Someone told me recently that the public has no interest in interest rates.


Besides scoffing at this person’s low-bar view of the public, I am also publicly disagreeing. 

Or, let me put it this way-if you represent John and Jane Q. Public and do not think rates are something you should at least have a rudimentary knoweldge about, think again.

They do affect you. And the market.

How do they affect you?

Up until recently, you got what my grandma would call “bubkas” when you put money in the bank.

Now, you will collect some interest. Many will view that as “safe” compared to the stock market.

Secondly, with rates rising and the dollar struggling, the cost of buying a house or refinancing an existing one will hurt you more.
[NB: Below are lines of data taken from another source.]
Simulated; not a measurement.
{"formula": "Zr2Ni3AuAl2", "space_group": "P3m1", "property": "plasma frequency and Fermi velocity", "method": {"name": "r²SCAN", "program": "The DFT code and BoltzTraP2 26.3.1", "known_error": "In our tests on 28 metals, its plasma frequencies missed the measured ones by 13% in the median and were mostly too high, most of all in the magnets Fe and FeSn, at 1.7 and 2.6 times the measured."}, "notes": ["BoltzTraP2 interpolated the bands from 198 irreducible k-points. The sums over the Fermi surface are at 300 K, without spin–orbit coupling. The plasma frequency is Drude's, unscreened. All electrons are taken to have one mean free path λ, which isn't calculated. Correlations that make electrons heavier are left out."], "structure": {"cell": {"a": 4.16, "c": 8.247}, "sites": [["Zr", "1a", 0, 0, 0], ["Zr", "1b", "1/3", "2/3", 0.4712], ["Ni", "1a", 0, 0, 0.3144], ["Ni", "1a", 0, 0, 0.643], ["Ni", "1b", "1/3", "2/3", 0.1537], ["Au", "1b", "1/3", "2/3", 0.8202], ["Al", "1c", "2/3", "1/3", 0.2389], ["Al", "1c", "2/3", "1/3", 0.7002]], "relaxed_in": "r²SCAN", "starting_structure": "a calculated one from the Open Quantum Materials Database"}, "values": {"plasma_frequency_eV": 3.33, "rms_fermi_velocity_1e5_m_per_s": 4.86, "resistivity_times_mean_free_path_1e-16_ohm_m2": 22.3, "lowest_plasma_frequency_eV": 1.65, "highest_plasma_frequency_eV": 3.91, "resistivity_times_mean_free_path_along_best_axis_1e-16_ohm_m2": 16.4, "resistivity_times_mean_free_path_along_worst_axis_1e-16_ohm_m2": 78.7}, "ground_state": {"method": "r²SCAN", "program": "dft", "energy_above_hull_meV_per_atom": 6, "magnetic_order": "none"}, "notes_on_the_results": {"notes": ["The plasma frequency is 3.91 eV in the ab plane and 1.65 along c, with a root mean square of 3.33. On their own k-mesh, these sums have 0.28 states per eV and atom at the Fermi level.", "The resistivity times λ is 16.4 × 10⁻¹⁶ Ω m² in the ab plane and 78.7 along c, with a harmonic mean of 22.3."]}, "run_times": {"this_property": ["r²SCAN single point with band energies (8 atoms, 450 k-points, bands at 84 k-points): 20 s on 4 vCPUs (AMD EPYC).", "r²SCAN single point with band energies, 2 runs (8 atoms, 450 k-points): 12 s (bands at 198 k-points) and 17 s (bands at 320 k-points) on 16 vCPUs (AMD EPYC).", "BoltzTraP2, band interpolation and Boltzmann transport, 2 runs (8 atoms, 6 bands): 6 s (84 irreducible k-points) and 7 s (198 irreducible k-points) on 4 vCPUs (AMD EPYC).", "Together these used 9.9 vCPU-minutes."]}}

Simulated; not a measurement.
{"formula": "LaMn6Sn4Ge2", "space_group": "P6/mmm", "property": "magnetocrystalline anisotropy and orbital moments", "method": {"name": "r²SCAN with spin–orbit coupling, by second variation with a local stand-in for r²SCAN's exchange–correlation kernel in the spins' response", "program": "dft", "known_error": "On 20 ferromagnetic metals in our tests, given their measured structures and orders, it had the measured easy direction for 15 and the anisotropy constant within a factor of two for 10, but another order can reverse its sign."}, "notes": ["Orbital moments are means over a site's atoms, within atomic spheres, in second variation, and positive where parallel to the atom's spin.", "The finest k-mesh has 6,615 points, with 142 empty bands and a smearing of 0.1 eV.", "The anisotropy is for 0 K, and includes the dipolar energy. We haven't tested the orbital moments against measurements.", "An element's sites are numbered as they come in the structure.", "The remaining notes are on the crystal's structure and ground state.", "r²SCAN puts grey tin, the reference for Sn, about 0.1 eV per atom too far below white tin, the metal (against the real difference in Mehl et al., arXiv:2010.07168). So a metal's formation energy can be about 0.1 eV too high for each Sn atom, as our fit to measured intermetallics also finds, with a wide scatter. That changes its energy above the hull only where elemental Sn is a competing phase.", "r²SCAN can give a metal moments that are too large, or that the real one lacks, and can choose the wrong order.", "r²SCAN's large moments on Mn made several metals' volumes over 5% too large in our tests."], "values": {"anisotropy_constant_MJ_per_m3": -0.9, "anisotropy_energy_meV_per_magnetic_atom": -0.24, "easy_plane_at_right_angles_to": "c", "direction_is_clear_of_the_k_point_error": true, "field_that_turns_it_out_of_the_plane_T": 2.2, "spin_magnetisation_T": 1.02, "orbital_moments_μB": {"spins along c": {"La": -0.004, "Mn": 0.011, "Sn1": -0.002}, "spins along a": {"La": -0.005, "Mn": 0.012, "Sn1": -0.002}}}, "structure": {"cell": {"a": 5.724, "c": 8.89}, "sites": [["La", "1a", 0, 0, 0], ["Mn", "6i", 0.5, 0, 0.2305], ["Sn", "2d", "1/3", "2/3", 0.5], ["Sn", "2e", 0, 0, 0.3418], ["Ge", "2c", "1/3", "2/3", 0]], "relaxed_in": "r²SCAN", "starting_structure": "a guess, made by putting other elements into another crystal's structure, and relaxing or resizing it with learned potentials"}, "ground_state": {"method": "r²SCAN", "program": "dft", "energy_above_hull_meV_per_atom": 53, "magnetic_order": "ferromagnetic"}, "notes_on_the_results": {"notes": ["Spin–orbit coupling is added to the collinear state by second variation. In r²SCAN the spin moments within atomic spheres are La −0.11, Mn 3.79, Sn1 −0.11, Sn2 −0.07, Ge −0.17 μB.", "The spins lie in the plane at right angles to c. Along c they cost 0.237 meV per magnetic atom more, so K = −0.90 MJ/m³, to within about 0.03 from the k-points and their smearing.", "In meV per magnetic atom, the energy along a less that along c is made of −0.144 from spin–orbit coupling in second variation and −0.093 from the dipolar fields of every atom's moment (without a sample's shape). Half the change in each element's spin–orbit energy is La −0.033, Mn −0.037, Sn −0.041, Ge −0.038. That splits what two elements cause together equally between them, and would add up to the first part if second order were exact.", "As a magnet it has no easy axis, and so no magnetic hardness."]}, "run_times": {"this_property": ["r²SCAN single point with force-theorem magnetic anisotropy, 3 runs (13 atoms, 245 k-points, spin-polarised): from 39 s to 6.6 min (6,615-point k-mesh for the non-self-consistent bands) on 16 vCPUs (Intel Xeon), summing to 11 min.", "pymatgen, Ewald sums of magnetic dipoles: 1 s on 4 vCPUs (AMD EPYC).", "Together these used 2.9 vCPU-hours."]}}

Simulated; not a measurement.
{"formula": "AcS2", "space_group": "P2_1/c", "property": "refractive index and optical absorption", "method": {"name": "r²SCAN+rVV10 by independent particles, moved to HSE06's gap, without excitons, local fields, phonons or spin–orbit coupling", "program": "dft", "known_error": "In our tests on 54 crystals with direct gaps over 1.2 eV, it missed the refractive index measured below the gap by 3% on average, while Abbe numbers were about a quarter too high, and absorption near the edge was often only half the measured."}, "notes": ["Local fields, which are strong in a molecule or a molecular ion, would lower the index most along its bonds, and can halve the birefringence.", "The onsets share the error of HSE06's gap. In our tests on 150 semiconductors to which it gave 1 to 4 eV, HSE06 missed the measured gap by 0.3 eV on average, and was up to about 1 eV too narrow in ionic ones.", "The remaining notes are on the crystal's structure and ground state.", "The gap in r²SCAN+rVV10 is typically 20 to 30% too narrow, by our tests."], "values": {"refractive_index_at_long_wavelengths": 2.55, "electronic_permittivity": 6.52, "refractive_index_at_589_nm": 2.73, "refractive_index_at_589_nm_by_polarisation": {"along a": 2.54, "along b": 2.72, "along c": 2.92}, "birefringence_at_long_wavelengths": 0.255, "birefringence_at_589_nm": 0.378, "abbe_number": null, "onset_of_direct_absorption_at_1_per_μm_eV": 3.05, "onset_above_band_gap_eV": 1.32, "onset_of_direct_absorption_at_10_per_μm_eV": 3.09, "direct_absorption_at_589_nm_per_μm": 0, "efficiency_of_an_ideal_solar_cell_0.5_μm_thick_by_direct_absorption_percent": 2.4}, "structure": {"cell": {"a": 8.439, "b": 4.268, "c": 8.426, "beta": 90.43}, "sites": [["Ac", "4e", 0.2236, 0.2098, 0.1321], ["S", "4e", 0.1352, 0.7368, 0.3752], ["S", "4e", 0.4986, 0.6483, 0.1019]], "relaxed_in": "r²SCAN+rVV10", "starting_structure": "a calculated one from the Alexandria database"}, "ground_state": {"method": "r²SCAN+rVV10", "program": "dft", "energy_above_hull_meV_per_atom": 0, "magnetic_order": "none"}, "notes_on_the_results": {"notes": ["Every transition is moved up by 0.49 eV, which makes the least direct gap 2.24 eV, as in HSE06. The band gap in HSE06 is 1.72 eV, and without phonons nothing is absorbed between the two.", "The transition across r²SCAN+rVV10's least direct gap, at Γ, is forbidden or nearly so: its Kane energy 2|p|²/m is under 0.01 eV. The first transition at that point whose mean Kane energy is 1 eV or more lies 1.30 eV higher.", "Direct absorption that is under 1 per μm, but can still matter in a thick piece, begins at the least direct gap of 2.24 eV.", "Some polarisation reaches 1 per μm at 3.04 eV, and at 3.13 eV all of them do, a spread of 0.10 eV. The first polarisation lies at 7° from c and the last along a, 83° apart.", "Up to 9 eV, the mean ε₂, smoothed by 0.1 eV, has peaks of 4.9 at 3.3 eV and 11 at 7.0 eV.", "The mean index rises by 0.1800 from 656 to 486 nm, for an Abbe number of 9.6, which doesn't count, since the crystal absorbs at or near those wavelengths.", "Sunlight (AM1.5G) offers 21.8 mA/cm² above the band gap of 1.72 eV, of which a film 500 nm thick on a mirror, with no reflection at its front, absorbs 1.9 by direct transitions. With only the radiative loss of a perfect absorber with that gap, a film's efficiency would be 2.4%. With so indirect a gap a real film also absorbs with a phonon's help, as silicon does, and could be far more efficient."]}, "run_times": {"this_property": ["HSE06 single point with band energies (12 atoms, 72 k-points, bands at 1 k-point): 45 s on 32 vCPUs (Intel Xeon).", "r²SCAN+rVV10 single point with independent-particle optics, 2 runs (12 atoms, 60 k-points): 47 s (1 k-point for the optics, 70 empty bands) and 14 min (104 empty bands, k·p interpolation between the k-points) on 4 vCPUs (Intel Xeon).", "Together these used 84 vCPU-minutes."]}}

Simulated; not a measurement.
{"formula": "Co2MnSe4", "space_group": "C2/m", "property": "band gap", "method": {"name": "HSE06, without phonons or spin–orbit coupling", "program": "dft", "known_error": "In our tests HSE06 and r²SCAN disagreed on which magnets are half-metals, as on Co₂MnSi and Co₂FeSi, and we have no test of one spin's gap against measurement."}, "notes": ["HSE06 exaggerates a metal's splitting of the spins, and can make a half-metal of one that really has no such gap, or no moments.", "The calculation keeps the crystal's symmetry, so it could miss a gap that needs orbitals or charges to order, or atoms to pair.", "The remaining notes are on the crystal's structure and ground state.", "Without a U, r²SCAN can turn an insulating sulfide or selenide with moments into a metal, as r²SCAN did GaV₄S₈ in our tests, though most such metals had no gap in HSE06 either.", "r²SCAN can give a metal moments that are too large, or that the real one lacks, and can choose the wrong order."], "values": {"band_gap_eV": 0.0, "gap_of_one_spin_eV": 1.81}, "structure": {"cell": {"a": 12.826, "b": 3.611, "c": 6.245, "beta": 118.58}, "sites": [["Co", "4i", 0.2524, 0, 0.2423], ["Mn", "2a", 0, 0, 0], ["Se", "4i", 0.1407, 0, 0.8073], ["Se", "4i", 0.3599, 0, 0.6886]], "relaxed_in": "r²SCAN", "starting_structure": "a calculated one from the Alexandria database"}, "ground_state": {"method": "r²SCAN", "program": "dft", "energy_above_hull_meV_per_atom": 46, "band_gap_eV": 0.0, "magnetic_order": "ferromagnetic"}, "notes_on_the_results": {"notes": ["It is a half-metal in HSE06: the minority spin has a gap of 1.81 eV, with the Fermi level about 0.3 eV above the gap's lower edge.", "In r²SCAN it is a half-metal too."]}, "run_times": {"this_property": ["HSE06 single point with band energies, 2 runs (7 atoms, 135 k-points, bands at 12 k-points, spin-polarised): 64 to 73 s each on 16 vCPUs (AMD EPYC).", "PBEsol+U single point, 6 runs (7 atoms, 30 k-points, spin-polarised): 7 to 11 s each on 4 vCPUs (AMD EPYC), summing to 53 s.", "PBEsol+U search for the lowest filling of the orbitals (7 atoms, 30 k-points, spin-polarised, light settings): 16 s on 4 vCPUs (AMD EPYC).", "Together these used 41 vCPU-minutes."]}}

Third, should the cost of goods go higher, then with higher rates and a lower dollar, that will pinch your already flatlined wages.

Now, the dollar may not go down. And the Fed could halt their promise of 2-3 more rate hikes this year.

However, if the trends stay their course, how does this fit in with the bleak market predictions this Year of the Brown Earth Dog?

“The Dog year will bring decline in economic growth and activities leading to longer-term setbacks of the stock market and more economic crises will come up.  As there will not be return of fire year until 2025, we expect a long lasting bearish market ahead.” Raymond Lo

Jerome Powell said, “Inflation on a 12?month basis is expected to move up in coming months and to stabilize around the committee’s 2 percent objective over the medium term.”

Furthermore, “the Committee seeks to foster maximum employment and price stability. The economic outlook has strengthened in recent months. The Committee expects that, with further gradual adjustments in the stance of monetary policy, economic activity will expand at a moderate pace in the medium term and labor market conditions will remain strong.”